Diacritics and Vowel Inventories (WAS: Chinese whispers game)
From: | Gary Shannon <fiziwig@...> |
Date: | Sunday, March 1, 2009, 0:20 |
--- On Sat, 2/28/09, Peter Collier <petecollier@...> wrote:
...
> > A luxury you can afford yourself because you are a
> native
> > speaker of the only language using the Latin alphabet
> > which can be correctly written without diacritics,
> > beside Latin itself.
> >
> >
> > /BP 8^)>
>
>
> Correctly written, but perhaps not optimally!
>
> Surely there must be a small language somewhere in the
> Americas or the Pacific that is as diacritically inhibited
> as English? Especially if the authograhy was devised by an
> English speaker.
>
> P.
Some languages just use way too many vowels! ;-)
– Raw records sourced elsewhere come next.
We ran GGA-PBEsol on the bismuth iron oxide BiFeO3 (R3m) and found that its ΔHf is -1.24 eV atom⁻¹.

DFT results

- orthorhombic Sc₂Ge₃Cl (Cmcm): r²SCAN+rVV10 modulus of rigidity 56 GPa, Young's modulus (Y) 137 GPa
- Li7Nb9O18 (Cm): r2SCAN cell volume per atom 10 Å³/atom
- chalcopyrite CaGeN₂: r2SCAN modulus of rigidity 54.8 GPa, Young's modulus (Y) 144 GPa
- monoclinic PtHf₆C₄Cl₃ (C2/m): r2SCAN cell volume per atom 16 Å³/atom
- Zr3TaN4 (Pm-3m): r²SCAN+rVV10 weighted surface energy of the Wulff shape 2.02 J/m^2, Wulff area fraction of the main facet family 70 %, particle flatness (Wulff model) 1, elongation of the equilibrium crystal habit 1, Wulff shape sphericity Ψ 0.89, E_form (5 nm NP) -1.570 eV atom⁻¹
- In4GaAs5 (I-4): r²SCAN+rVV10 E_f -0.4 eV atom⁻¹
- orthorhombic NaCsSbClF₆ (Cmc2₁): G0W0 from r²SCAN, before the exciton calculated E_g (G0W0, no excitonic correction) 7.93 eV
- Ag7BeCdIn23As16Se16 (P-42m): HSEsol magnetization M 0.0 μ_B/atom
- Ca5CdWO6F6 (P1): r2SCAN bulk modulus B 103 GPa
- (100) monoclinic Cd₇Mg₈AgTe₁₆ surface (Pm): BEEF-vdW, on RPBE's structures energy of adsorption E_ad of chlorine at the BEEF-vdW level -0.43 eV
- (001) orthorhombic NaCsSiAs₂ surface (Fddd): r2SCAN ionization energy 2.0 eV
- monoclinic arsenic anhydride (As₂O₅) (C2/c): r²SCAN for the defects, against the other code's G0W0 band edges p-type doping limit above the G0W0 VBM 2.14 eV, n-type dopability limit E_C − E_F (E_C from one-shot GW) -0.52 eV
- Sn3O4 (P21/c): HSE06 magnetization M 0.0 μ_B/atom
- hexagonal Mo₃Y₂N₆ (P6₃/mcm): HSE06 calculated E_g 0.6 eV
- rhombohedral La₂Sr₂O₅ (R-3m): r²SCAN+rVV10 modulus of rigidity 36 GPa, Young's modulus (Y) 96 GPa
- YRhAsO (P4/nmm): PBEsol bulk modulus B 114 GPa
Sr6TaO8 in Fm-3m | SevenNet-l3i5 (machine-learned potential) | softest optical mode frequency at q = 0 (negative if unstable): 59.10 cm⁻¹
In2Au4SbBi in Fmmm | GGA-PBEsol (remark: doubtful: the k-mesh, or the interpolation on it, may be too coarse) | a: 7.650 Å | b: 8.451 Å
copper(II) oxide (CuO) in P4/nmm, no. 129 | TPSS | near-Fermi-level density of states (DOS, window half-width ≈ 0.2 eV): 0.471 states/eV per atom | average Fermi velocity: 5.007 10⁵ m/s
B11 TiAg in P4/nmm, -0.8% uniaxial strain along [110] | GGA-PBEsol | volume: 16.6 Å3/atom [experiment: unstrained TiAg (P4/mmm): volume = 17.17 Å³/atom (diffraction)]
CoGe<sub>2</sub>NiSi<sub>2</sub> in R3m, no. 160 | WC | near-Fermi-level density of states (DOS, window half-width ≈ 0.2 eV): 0.229 states/eV per atom
In<sub>3</sub>Pu in Pm-3m, no. 221 | r²SCAN (remark: doubtful: the result may have an error that comes from the set-up or the analysis) | maximum local spin moment: 5.433 Bohr magnetons
CrNV in P-31m, no. 162 | r2SCAN+rVV10 | near-Fermi-level density of states (DOS, window half-width ≈ 0.4 eV): 0.870 states/eV per atom
BaBi<sub>2</sub>HfO<sub>6</sub> in R3, no. 146, under +1.5% shear between [0001] and [1-100] | r²SCAN | E<sub>strained</sub> − E<sub>unstrained</sub>: 0.230 meV per atom | shearing stress: 0.297 GPa
Au<sub>4</sub>MnZn<sub>3</sub> in I4/mmm, no. 139 | GGA-PBEsol | a: 4.470 Å | lattice parameter c: 12.32 Å | calculated density: 14.02 g/cm^3 | ⟨d<sub>NN</sub>⟩: 2.702 Å
Ag2PtI3Br in Amm2, on the lattice of K2PtI3Br | PBE0 | calculated smallest valence-to-conduction band gap at the same k-point: 2.245 eV
AlLiS<sub>4</sub>Si in I-4, no. 82 | GGA-PBEsol | conduction-band effective mass: 0.56 m_e
Nb6Si2BC in C2/m | r²SCAN | calculated energy band gap: 0.00 eV
Ba2LaTaO6 in R-3, +1.5% uniaxial strain along [1-100], other dimensions held | evGW0@r2SCAN (remark: doubtful: the cells may differ in a second way, such as a distortion that only some of them made, so their differences needn't come from the stated change) | calculated energy band gap: 5.37 eV
Cd<sub>8</sub>S<sub>3</sub>Se<sub>4</sub>Te in P4/mmm, no. 123 | PET-OMat-S (machine-learned potential) (remark: without LO-TO splitting) | maximum zone-center phonon frequency (no LO-TO splitting): 221 cm⁻¹
Bi<sub>2</sub>GdNi in P4/nmm, no. 129 | GGA-PBEsol | a: 4.488 Å | lattice parameter c: 9.312 Å | calculated density: 11.22 g/cm^3 | ⟨d<sub>NN</sub>⟩: 2.883 Å
Ag<sub>4</sub>S<sub>6</sub>SiSn in Cm, no. 8, under +3% shear between [100] and [010] | GGA-PBEsol | near-Fermi-level density of states (DOS, window half-width ≈ 0.4 eV): 0.126 states/eV per atom | E<sub>strained</sub> − E<sub>unstrained</sub>: 1.116 meV per atom | shearing stress: 0.541 GPa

DFT results

compound & space group & system & theory & remark & result \\
\hline
wurtzite InAs & - & neutral indium monovacancy (V(In)), under indium-rich conditions & r2SCAN+rVV10 & ends as As on In's site beside a vacancy of As & formation energy of the unrelaxed defect 4.16 eV \\
triclinic SrY2Si3O10 & P-1, No. 2 & neutral strontium monovacancy (V(Sr)), under strontium-rich conditions & r²SCAN & - & formation energy of the unrelaxed defect 11.89 eV; change in total magnetic moment 2 μ_B \\
tetragonal ordered Hg0.25Cd0.75Te & P-4m2, No. 115 & neutral tellurium monovacancy (V(Te)), Wyckoff position 2g (0, 0.5, 0.13), Te-rich limit & r2SCAN+rVV10 & - & formation energy of the unrelaxed defect 3.18 eV; change in total magnetic moment 0.0 μ_B \\
orthorhombic VRhAs & Pnma, No. 62 & neutral vanadium monovacancy (v(V)), under vanadium-rich conditions & r²SCAN & - & formation energy of the unrelaxed defect 1.44 eV \\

{"formula": "Hg3O2(BF4)I2", "sg": "P2_1/c", "xc": "r2SCAN+rVV10", "energy of formation [eV per atom]": -1.41}
{"formula": "ScVMoO7", "sg": "P2_1/c", "xc": "r2SCAN+rVV10", "energy of formation [eV per atom]": -2.72}
{"formula": "Ti2NbTc", "sg": "Fm-3m", "xc": "DFT (r2SCAN)", "energy of formation [eV per atom]": -0.15}
{"formula": "TaCr2C2P", "sg": "P6_3/mmc", "xc": "DFT (r2SCAN)", "energy of formation [eV per atom]": -0.40}
{"formula": "CoAl2Si", "sg": "P-3c1", "xc": "DFT (r2SCAN)", "energy of formation [eV per atom]": -0.28}
{"formula": "K10MgSc8GeS20", "sg": "P2", "xc": "hybrid DFT (HSE06)", "energy of formation [eV per atom]": -1.75}
{"formula": "Cu2PtRuO5", "sg": "P2/m", "xc": "DFT (r2SCAN)", "energy of formation [eV per atom]": -0.80}
{"formula": "La3B2", "sg": "C2/m", "xc": "DFT (r2SCAN)", "energy of formation [eV per atom]": -0.29}
{"formula": "CsMnIrH6", "sg": "P2_13", "xc": "DFT (r2SCAN)", "energy of formation [eV per atom]": -0.33}
{"formula": "Ti4Ta5Zn4Sn6Ge2", "sg": "P4/mbm", "xc": "DFT (r2SCAN)", "energy of formation [eV per atom]": -0.14}
{"formula": "Au2Ir2Te5", "sg": "R-3m", "xc": "r2SCAN+rVV10", "energy of formation [eV per atom]": -0.10}
{"formula": "Bi2ZrO5", "sg": "P2_1/c", "xc": "r2SCAN+rVV10", "energy of formation [eV per atom]": -2.20}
First-principles data

With WC, we obtain for ScYTl2Te3S [Pm] a volume of 29.7 Å³ per atom. Calculations on RbLi2BiBr3Cl3 [P1] with GGA-PBEsol yield a volume of 31.4 Å³ per atom. Calculations on HfTaF₆ [Fm-3m, cubic] with SCAN+rVV10 (remark: doubtful: a missing or small moment may come from starting with too little spin, or none) yield a volume of 17.2 Å³ per atom. Calculations on CaLu₂Au₃ [P4/mmm, tetragonal] with GGA-PBEsol yield a volume of 21.7 Å³ per atom. With GGA-PBEsol, we obtain for Mg₅Se₃Te₂ [Imm2, orthorhombic] a volume of 28.8 Å³ per atom. With r2SCAN meta-GGA, we obtain for ScNiSn [F-43m, cubic] a volume of 19.2 Å³ per atom. In the lab, ScNiSn (Pnma) shows a volume of 18.03 Å³/atom (diffraction). Calculations on BiInO₃ [R3c, rhombohedral] with r2SCAN meta-GGA yield a volume of 14.5 Å³ per atom. In experiments on BiInO3 (Pna21), the volume is 13.99 Å³/atom (diffraction). With GGA-PBEsol, we obtain for Ru₂TiCN₂ [I4/mmm, tetragonal] a volume of 9.6 Å³ per atom.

I've always wanted to do a conlang with only three vowels. An open vowel somewhere
in the general neighborhood of "father" and "fat", (exact location irrelevant),
a somewhat broader vowel in the vicinity of "feet" and "fit", and a somewhat
rounded vowel roughly in the neighborhood of "root" and "rote", again with no
particular preference for exactly which somewhat rounded sound is used.
It seems like {a, i, u} is a plenty large enough inventory of vowels to do an interesting conlang.
In fact, I'll wager an acceptably comprehensible version of English could be
devised using just those three sounds.